Reading from partitioned dataset gives doubles despite DISTINCT
Dear,
I run the following query on a partitioned dataset:
SELECT DISTINCT X.*
FROM (
SELECT
sha2(
(
nvl(col_a, '') ||
nvl(col_b, '') ||
nvl(col_c, 0) ||
nvl(col_d, '') ||
nvl(col_e, 0) ||
nvl(col_f, '') ||
nvl(col_g, '') ||
nvl(col_h, '') ||
nvl(col_i, '') ||
nvl(col_j, 0) ||
nvl(col_k, 0) ||
nvl(col_l, '') ||
nvl(col_m, '01/01/1900')
),
256
) AS hash_key,
col_a,
col_b,
col_c,
col_d,
col_e,
col_f,
col_g,
col_h,
col_i,
col_j,
col_k,
col_l,
col_m,
part_key
FROM anonymized_table
WHERE part_key = '${param_1}'
) X;
what happens is I get doubles, and I'm talking perfect double despite the distinct statement.

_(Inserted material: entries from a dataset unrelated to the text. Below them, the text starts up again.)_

DFT results

Crystal	Space group	Case	Theory	Remark	Result	experimental value
AgCu3Ni2Sn2	Amm2, #38	+3% biaxial strain in the (010) plane, other dimensions held	DFT-r2SCAN	-	density of states within about 0.2 eV of the Fermi level 0.466 states/eV per atom	-
TaMoN	P4/nmm, #129	-	DFT-PBEsol	-	density of states within about 0.2 eV of the Fermi level 0.251 states/eV per atom; Drude plasma energy (mean over directions) 5.658 eV; Drude plasma energy (in the basal plane) 6.737 eV; Drude plasma energy (along c) 2.293 eV; resistivity times mean free path, ρλ (mean over directions) 12.79 10⁻¹⁶ Ω m²; resistivity times mean free path, ρλ (in the basal plane) 9.084 10⁻¹⁶ Ω m²	-
CaOsO2Se	P4/mmm	at 6 GPa	DFT (LDA)	doubtful	density of states within about 0.2 eV of the Fermi level 0.402 states/eV per atom	-
RhCu3	Cmmm, #65	-0.75% biaxial strain in the (001) plane	DFT (LDA)	-	density of states within about 0.2 eV of the Fermi level 0.709 states/eV per atom; mean Fermi velocity 3.947 10⁵ m/s	-
Mg4ReN4	P-43m, #215	+3% biaxial strain in the (001) plane	LAK	-	density of states within about 0.2 eV of the Fermi level 0.709 states/eV per atom; largest spin moment on one atom 0.000 μB	-
Hf3VN4	Imm2, #44	-	DFT-r2SCAN	-	density of states within about 0.2 eV of the Fermi level 0.422 states/eV per atom	-
TiMoAl4	Amm2	+2% biaxial strain in the (010) plane, other dimensions held	RPBE	-	density of states within about 0.2 eV of the Fermi level 0.664 states/eV per atom	-
L12 Pt3Cd	-	on the lattice of Pt3Zn	DFT-r2SCAN	-	density of states within about 0.2 eV of the Fermi level 0.850 states/eV per atom	-
YRu2P2	I4/mmm, #139	+2% uniaxial strain along [001]	DFT-r2SCAN	-	density of states within about 0.2 eV of the Fermi level 0.344 states/eV per atom; energy relative to the unstrained cell 3.572 meV/atom; uniaxial stress, positive in tension 3.511 GPa	-
NbMo	Cmmm, #65	+5.4% shear strain between [010] and [001]	DFT-PBEsol	-	density of states within about 0.2 eV of the Fermi level 0.616 states/eV per atom; mean Fermi velocity 7.617 10⁵ m/s; energy relative to the unstrained cell 18.72 meV/atom; shear stress 6.684 GPa	-
YRe2SiC	Cmcm	+1.5% uniaxial strain along [001], other dimensions held	DFT-PBEsol	-	density of states within about 0.2 eV of the Fermi level 0.467 states/eV per atom; energy relative to the unstrained cell 3.263 meV/atom; uniaxial stress, positive in tension 5.056 GPa	-
α-Sn	-	-	DFT (LDA)	-	density of states within about 0.2 eV of the Fermi level 0.079 states/eV per atom	-
InAlNSb	R3m, #160	+3% shear strain between [0001] and [1-100]	WC	-	density of states within about 0.2 eV of the Fermi level 0.249 states/eV per atom; energy relative to the unstrained cell 1.285 meV/atom; shear stress 0.615 GPa	-
B1 NbC	-	+2.4% biaxial strain in the (001) plane	optB88-vdW	-	density of states within about 0.2 eV of the Fermi level 0.403 states/eV per atom; mean Fermi velocity 7.520 10⁵ m/s; energy relative to the unstrained cell 27.14 meV/atom; mean in-plane stress, positive in tension 14.99 GPa	-
MoPt5	Cm, #8	-	DFT-PBEsol	-	density of states within about 0.2 eV of the Fermi level 1.022 states/eV per atom	-
FeB2	P6/mmm, #191	+1.2% uniaxial strain along [0001]	DFT-PBEsol	-	density of states within about 0.2 eV of the Fermi level 0.718 states/eV per atom; mean Fermi velocity 3.087 10⁵ m/s; spin polarisation near the Fermi level -52.64 %; largest spin moment on one atom 0.622 μB; energy relative to the unstrained cell 0.816 meV/atom; uniaxial stress, positive in tension 2.606 GPa	-
ordered PtGe0.25Si0.75	Pm, #6	-	LAK	-	density of states within about 0.2 eV of the Fermi level 0.225 states/eV per atom	-
MnCoPt6	P4/mmm	-	revTPSS	-	density of states within about 0.2 eV of the Fermi level 0.938 states/eV per atom; spin polarisation near the Fermi level -3.24 %; largest spin moment on one atom 3.868 μB	-
Sr2MgReS6	Fm-3m, #225	-	DFT-PBE	-	density of states within about 0.2 eV of the Fermi level 0.682 states/eV per atom	-
TiTa2Nb2Ru5	P4/mmm, #123	at 5 GPa	DFT-r2SCAN	-	density of states within about 0.2 eV of the Fermi level 0.819 states/eV per atom	-
NiAgCu2	I-4m2, #119	-	DFT (LDA)	-	density of states within about 0.2 eV of the Fermi level 0.461 states/eV per atom; mean Fermi velocity 5.937 10⁵ m/s	-
Y2AgGa	P4/mmm	-	DFT-PBEsol	-	density of states within about 0.2 eV of the Fermi level 0.662 states/eV per atom; mean Fermi velocity 3.438 10⁵ m/s; shear modulus (Hill average) 34.41 GPa; Young's modulus (Hill average) 89.26 GPa; elastic constant C11 103.6 GPa; elastic constant C12 51.07 GPa	-
ordered TaAs0.5P0.5	P-6m2, #187	-	LDA (VWN)	-	density of states within about 0.2 eV of the Fermi level 0.162 states/eV per atom	-
NbCd	Pmma	-	MS2	-	density of states within about 0.2 eV of the Fermi level 0.752 states/eV per atom; mean Fermi velocity 3.947 10⁵ m/s	-
AuSbCl2I2	P3m1, #156	at 3 GPa	PBE+D4	-	density of states within about 0.2 eV of the Fermi level 0.535 states/eV per atom	-
antiperovskite Co3SnC	Pm-3m, #221	+2.4% biaxial strain in the (001) plane, other dimensions held	DFT-PBEsol	-	density of states within about 0.2 eV of the Fermi level 0.795 states/eV per atom; spin polarisation near the Fermi level -24.50 %; largest spin moment on one atom 0.675 μB	-
Cs2AuInI6	P4/mmm, #123	-	SCAN	-	density of states within about 0.2 eV of the Fermi level 0.103 states/eV per atom	-
SrIr2	Fd-3m	-2.4% uniaxial strain along [111]	optB88-vdW	doubtful: the average over energy may be far from the value at the Fermi level itself, and can even change the other way	density of states within about 0.2 eV of the Fermi level 1.024 states/eV per atom	-
AuSbSe2	P3m1, #156	-	SCAN	doubtful	density of states within about 0.2 eV of the Fermi level 0.019 states/eV per atom	-
CaBi2Pb	P4/mmm, #123	-	TPSS	-	density of states within about 0.2 eV of the Fermi level 0.585 states/eV per atom; mean Fermi velocity 6.900 10⁵ m/s	-
MgLiSn	F-43m	-	DFT-r2SCAN	-	density of states within about 0.2 eV of the Fermi level 0.401 states/eV per atom; mean Fermi velocity 8.696 10⁵ m/s; shear modulus (Hill average) 14.89 GPa; Young's modulus (Hill average) 39.42 GPa; elastic constant C11 53.80 GPa; elastic constant C12 28.90 GPa	-
InMnO3	P63/mmc, #194	-2.4% biaxial strain in the (0001) plane, other dimensions held	DFT (LDA)	not the ground state	density of states within about 0.2 eV of the Fermi level 0.143 states/eV per atom; spin polarisation near the Fermi level -15.69 %; largest spin moment on one atom 3.549 μB	unstrained InMnO3 (hexagonal manganite, P63cm): ordered moment 3.25 μB (for Mn, 1.5 K, neutron powder diffraction)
1. orthorhombic RhNi5Fe6 (Cmmm, #65): r²SCAN volume 11.5 Å^3/atom
2. tetragonal CuZr4Ge (P4/mcc, #124), spin-orbit: if heavy: isotropic Eliashberg theory in r²SCAN isotropic Eliashberg Tc 7.6 K
3. hexagonal AuK5P2 (P63/mmc, #194): r²SCAN formation enthalpy -0.50 eV atom⁻¹
4. rhombohedral KBO2 (R-3c, #167): r²SCAN+rVV10 density 2.48 g/cm³, energy above the lowest-energy combination of other phases -48 meV/atom, cohesive energy 5.71 eV atom⁻¹; vs measured: density 2.3 g/cm³ (298 K)
5. tetragonal In4Au3La (P4/mmm, #123): r²SCAN+rVV10 formation enthalpy -0.54 eV atom⁻¹
6. hexagonal Ba3NaO (P63/mmc, #194): r²SCAN volume 41.8 Å^3/atom
7. orthorhombic BaBe2B2O6 (Fddd, #70): Boltzmann equation in r²SCAN relative coherence contribution to the lattice thermal conductivity at 300 K (BTE, r2SCAN) 12.77 %, mean phonon Γ/ω (r2SCAN, 300 K) 2.2 %, average lattice thermal conductivity at 300 K from the Boltzmann transport equation with r2SCAN 4.37 W/(m·K)
8. orthorhombic BiSbSe3 (Pnma, #62), start: r²SCAN, carriers: holes: G₀W₀@r²SCAN, with spin-orbit coupling where it matters, averaged at 300 K, over all directions G₀W₀ mean hole effective mass mh* 1.28 m_0
9. (111)-oriented monoclinic ZnAgLaAs2 surface (P2/m, #10): r²SCAN+rVV10 surface energy 0.64 J m-2
10. (100)-oriented tetragonal double perovskite GaSr2SbO6 surface: r²SCAN surface energy 1.39 J m-2
11. Ga2SeS (Pnma): r²SCAN+rVV10 wavenumber of the lowest optical phonon at the Γ point 19 cm⁻¹, highest Γ-point phonon frequency including LO–TO splitting 346 cm⁻¹, static dielectric constant perpendicular to the layers 5.63
12. Sr3Ag2O5 (I-4m2), temperature: 300: Boltzmann equation in r²SCAN mean ratio of phonon line width to phonon frequency at 300 K (DFT-BTE, r2SCAN) 3.98 %, relative coherence contribution to the lattice thermal conductivity at 300 K (BTE, r2SCAN) 12.23 %
13. monoclinic ordered MoAs1.5P0.5 (Cm, #8): r²SCAN volume 16.3 Å^3/atom
14. tetragonal SnMgAg2S4 (P-42m, #111): r²SCAN+rVV10 volume 23.5 Å^3/atom
15. MnPdF6 (R-3): r²SCAN modulus of rigidity (G) 29 GPa, elastic modulus (E) 71 GPa
16. (105)-oriented orthorhombic Nd5AsSe4 surface (Immm, #71): r²SCAN surface energy 0.59 J m-2
17. (110)-oriented monoclinic Sc2GeO5 surface (C2/c, #15): r²SCAN+rVV10 surface energy 1.20 J m-2
18. monoclinic ThBa2Li2S5 (C2/m, #12): r²SCAN+rVV10 K0 45 GPa
19. (11-20)-oriented rhombohedral ordered ZnSe0.75S0.25 surface (R3m, #160): r²SCAN+rVV10 IP 6.03 eV
20. cubic Tl5LiO8 (F-43m, #216): Boltzmann equation in r²SCAN (remark: without scattering by electrons) κL anisotropy (max/min) at 300 K from the r²SCAN phonon BTE 1.00, minimum principal component of κph(300 K) from the BTE at the r²SCAN level 3.12 W/(m·K), avg. lattice thermal conductivity (LTC) at 300 K with the r2SCAN meta-GGA 3.12 W/(m·K)
21. monoclinic VTi2O5 (C2/c, #15), element: V: PBEsol+U+V (U and V by linear response) PBEsol+U+V max. site moment 2.20 μ_B
22. tetragonal GaAg2BO4 (I-4, #82): r²SCAN+rVV10 density 6.73 g/cm³, energy above the lowest-energy combination of other phases 75 meV/atom, cohesive energy 4.90 eV atom⁻¹
23. orthorhombic CrBaN2 (Cmce, #64): r²SCAN largest site-resolved magnetic moment 1.03 μ_B, magnetization 0.00 T, absolute spin polarisation at the Fermi level 0.00 %, FM stabilisation energy against the most favourable competing order -81 meV per magnetic atom
24. rhombohedral WGd6O12 (R-3, #148): r²SCAN phonon mean free path at which the normalized cumulative κL reaches 0.5 (BTE with r2SCAN, T = 300 K) 45.7 nm, four-phonon contribution to the total scattering rate of heat-carrying phonons at 300 K (BTE, r2SCAN) 8.3 %
25. tetragonal DySF (P4/nmm, #129): the Bethe-Salpeter equation (on r²SCAN's bands) BSE-calculated electron–hole binding energy of the lowest-lying spin-singlet exciton 0.146 eV, ΔEST 9.0 meV, energy of the first non-dark singlet exciton relative to the lowest singlet 89 meV
26. orthorhombic BaSbTe3 (P212121, #19): r²SCAN modulus of rigidity (G) 13 GPa, elastic modulus (E) 34 GPa
27. tetragonal Y4S5 (I4/m, #87): LDA formation enthalpy -2.24 eV atom⁻¹
28. cubic InAuZr (F-43m, #216): HSE HSE06 BTE lattice thermal conductivity κL in the best-conducting direction at 300 K 13.61 W/(m·K), HSE06 gain in phonon thermal conductivity at 300 K on removing isotope scattering 1.04 %
29. rhombohedral As2TeS2 (R-3m, #166): HSE computed band-gap energy 1.01 eV
30. La4GeTe3 (I4/mmm): r²SCAN modulus of rigidity (G) 31 GPa, elastic modulus (E) 80 GPa
31. monoclinic GaMgAgSe3 (Cm, #8): ensemble Monte Carlo (on r²SCAN's valleys corrected by HSE06) electron velocity roll-off from the peak field Ep to 2E_p 21 %, electron peak velocity v_peak 1.83 10⁷ cm/s, electric field to reach 90% of the maximum electron drift velocity 25 kV/cm, Monte Carlo electron mobility along the field 830 cm2/V·s, field strength at which the electron drift velocity vd peaks 35 kV/cm, ensemble-averaged electron energy at a field strength of 100 kV/cm 0.761 eV
32. scheelite-type WBaO4: r²SCAN+rVV10 formation enthalpy -2.90 eV atom⁻¹; vs measured: formation enthalpy -402 kcal/mol, or -2.91 eV/atom (298 K)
DFT results

According to SevenNet-l3i5+D3(BJ) (machine-learned potential), As substituting for Sb (8-fold site) in NaInSb (P1) (1 in 12) (remark: doubtful) has a substitution energy of -0.3 eV.
According to DFT-r2SCAN, hexagonal Mg3Hf3Zr (P6_3/m, hexagonal) has a lattice constant a of 8.489 Å and a lattice constant c of 4.967 Å.
At the DFT-r2SCAN level, the hexagonal MnCuGa (10-10) surface (P-62m, hexagonal) (20.1 Å thick film) shows a density of states within about 0.2 eV of the Fermi level of 0.463 states/eV per atom, a spin polarisation near the Fermi level of -33.46 % and a largest spin moment on one atom of 4.092 μB.
According to PET-OMat-S (machine-learned potential), a Li substitutional on Zn (site 2 of 3) in tetragonal Ca2Pt3PdZn4 (P-4m2, tetragonal) (substitution level 1/16) has a substitution energy of 0.1 eV.
At the r2SCAN+rVV10 level, a 2D sheet of monoclinic Mo3S2SeTe3 (Cm, monoclinic) (2 layers thick) (remark: doubtful) shows an ionization energy of 5.5 eV.
According to revM11, a Re substitutional on Mg in NiAs-type MgTe (P6_3/mmc, hexagonal) (substitution level 1/18) has a calculated gap between filled and empty levels of 5.925 eV, a net spin moment of the cell of 1 μB and a largest spin moment on one atom of 1.064 μB.
According to r2SCAN+rVV10, the (10-10) surface of Sn2NiF6 (P-3) (5.1 Å film) has a largest spin moment on one atom of 1.748 μB.
At the SevenNet-0 (machine-learned potential) level, the orthorhombic Ag2PdO2 (010) surface (Immm, orthorhombic) (4.5 Å thick film) shows a surface energy of 0.6 J/m2.
According to r2SCAN+rVV10, Fe8Ga (I4/mmm) has an energy of formation of 0.0 eV/atom.
According to DFT-r2SCAN, triclinic RbTeS2 (P1, triclinic) has a mean electronic relative permittivity of 6.663 and a long-wavelength refractive index (mean over directions) of 2.581.
According to WC, Sr substituting for Ta in Ba4Ta2O9 (P63/m) (1 in 4) has a net spin moment of the cell of 3 μB and a largest spin moment on one atom of 0.886 μB.
According to WC, a Pb substitutional on Ge in monoclinic Cu2GeTe3 (Cc, monoclinic) (substitution level 1/6) has a density of states within about 0.4 eV of the Fermi level of 0.303 states/eV per atom.
According to DFT-PBEsol, orthorhombic ZrPtGa2 (Pnma, orthorhombic) has a volume of 16 Å³/atom.
At the DFT-r2SCAN level, tetragonal W6Nb5MoPt4 (I-42m, tetragonal) (remark: doubtful: it includes the strain energy of another functional's geometry) shows an energy of formation of -0.1 eV/atom.
At the DFT-r2SCAN level, the tetragonal YFe2GeP (100) surface (I4mm, tetragonal) (5.8 Å thick film) (remark: doubtful) shows a surface energy of 1.7 J/m2.
At the DFT-HSE06 level, the (11-20) surface of HfZr2SiC4 (P3m1) (8.6 Å film) shows a calculated band gap of 1.3 eV.
At the r2SCAN+SOC level, the orthorhombic TiTaMo4 (010) surface (Cmmm, orthorhombic) (14.3 Å thick film) shows a density of states within about 0.2 eV of the Fermi level of 1.121 states/eV per atom.
According to rev-vdW-DF2, Hf2Nb2C3 (C2/m) (remark: doubtful: it includes the strain energy of another functional's geometry) has an energy of formation of -0.9 eV/atom.
Measurements on MgMoO4 (C2/m) find an optical gap of 4.97 eV (the energy at which the edge's Urbach tails converge, from 100 to 500 K, by optical absorption, on a single crystal). According to DFT-HSE06, S substituting for O (3-fold site) in MgMoO4 (Cmcm) (1 in 24) has a calculated widest gap near the Fermi level of 4.304 eV and a calculated gap between filled and empty levels of 4.304 eV.
At the DFT-r2SCAN level, the hexagonal LaPd2Ga (10-10) surface (P6_3/mmc, hexagonal) (7.6 Å thick film) shows a mean distance to the nearest neighbour of 2.663 Å, a distance between the film's outermost nuclei of 6.138 Å and a shortest distance between two atoms of 2.554 Å.
At the v2-sregTM level, a 2D sheet of monoclinic Sb3AsS6 (P2_1/m, monoclinic) (2 layers thick) shows an electron affinity of 4.7 eV.
At the DFT-PBEsol level, rhombohedral Ag2CuAl2 (R3m, rhombohedral) shows a volume of 15 Å³/atom.
At the HSEsol level, the (11-20) surface of KLi2LuSb2 (P-3m1) (4.6 Å film) shows a calculated smallest direct gap of 1.503 eV.
At the DFT-HSE06 level, a neutral Np vacancy in monoclinic BaNpP2O8 (C2/c, monoclinic) (48-site supercell) shows a calculated gap between filled and empty levels of 1.381 eV, a net spin moment of the cell of 5 μB and a largest spin moment on one atom of 2.181 μB.
According to DFT-HSE06, a Ti substitutional on Mg in cubic MgO2 (Pa-3, cubic) (substitution level 1/16) has a lattice constant a of 4.845 Å, a mean distance from the doped site to its 6 nearest neighbours of 2.102 Å and a change in volume per atom of 0.730 %.
According to MACE-MPA-0 (machine-learned potential), tetragonal Y5SiSe4 (I4/m, tetragonal) has a bulk modulus of 71 GPa.
According to DFT-HSE06, the monoclinic Ge2Si3 (110) surface (C2/c, monoclinic) (4.7 Å layer with hydrogen surface passivation) has an ionization energy of 5.7 eV.
At the DFT (LDA) level, a 2D sheet of monoclinic In2Te3 (C2/m, monoclinic) (2 layers thick) shows an ionization energy of 5.0 eV.
According to DFT-r2SCAN, tetragonal ZrTiAs (I4/mmm, tetragonal) has a volume of 18 Å³/atom.
According to DFT-HSE06, the tetragonal Ni6SnTeSe (100) surface (I4mm, tetragonal) (7.4 Å thick film) (remark: doubtful: it includes the strain energy of another functional's geometry) has a surface energy of 1.2 J/m2.
According to vdW-DF-cx, the (110) surface of Heusler MnFe2Al (Fm-3m) (6.0 Å film) (remark: not the ground state) has a work function of 4.7 eV.
Measurements on bulk V2O5 (Pmmn) find a band gap of 2.06 eV (powder, diffuse reflectance). According to r2SCAN+D3(BJ), a 2D sheet of monoclinic V2O5 (C2/m, monoclinic) (1 layer thick) has a calculated band gap of 2.4 eV.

I might be missing something out here - it's as if the information was read "twice" separately though i cannot see any evidence other than the result
Any tips please ?
source dataset→ s3 parquet
recipe → Spark SQL
param_1 variable is well defined in the project's global variables
Thanks a lot
Dataiku version used: latest self-hosted
Dataiku version used: latest self-hosted
Answers
-
Turribeach Dataiku DSS Core Designer, Neuron, Dataiku DSS Adv Designer, Registered, Neuron 2023, Circle Member Posts: 2,665 NeuronThe fact that your dataset is partitioned doesn't really mean it will have unique rows. If you loaded duplicates in your partition that's what you are going to get when you query the dataset. Also note that partitioned datasets do not have any relation with partitioned tables in databases. They are "logical" partitions in the dataiku world which simply allow you to avoid having to reload all dataset data every time so you just load each partition.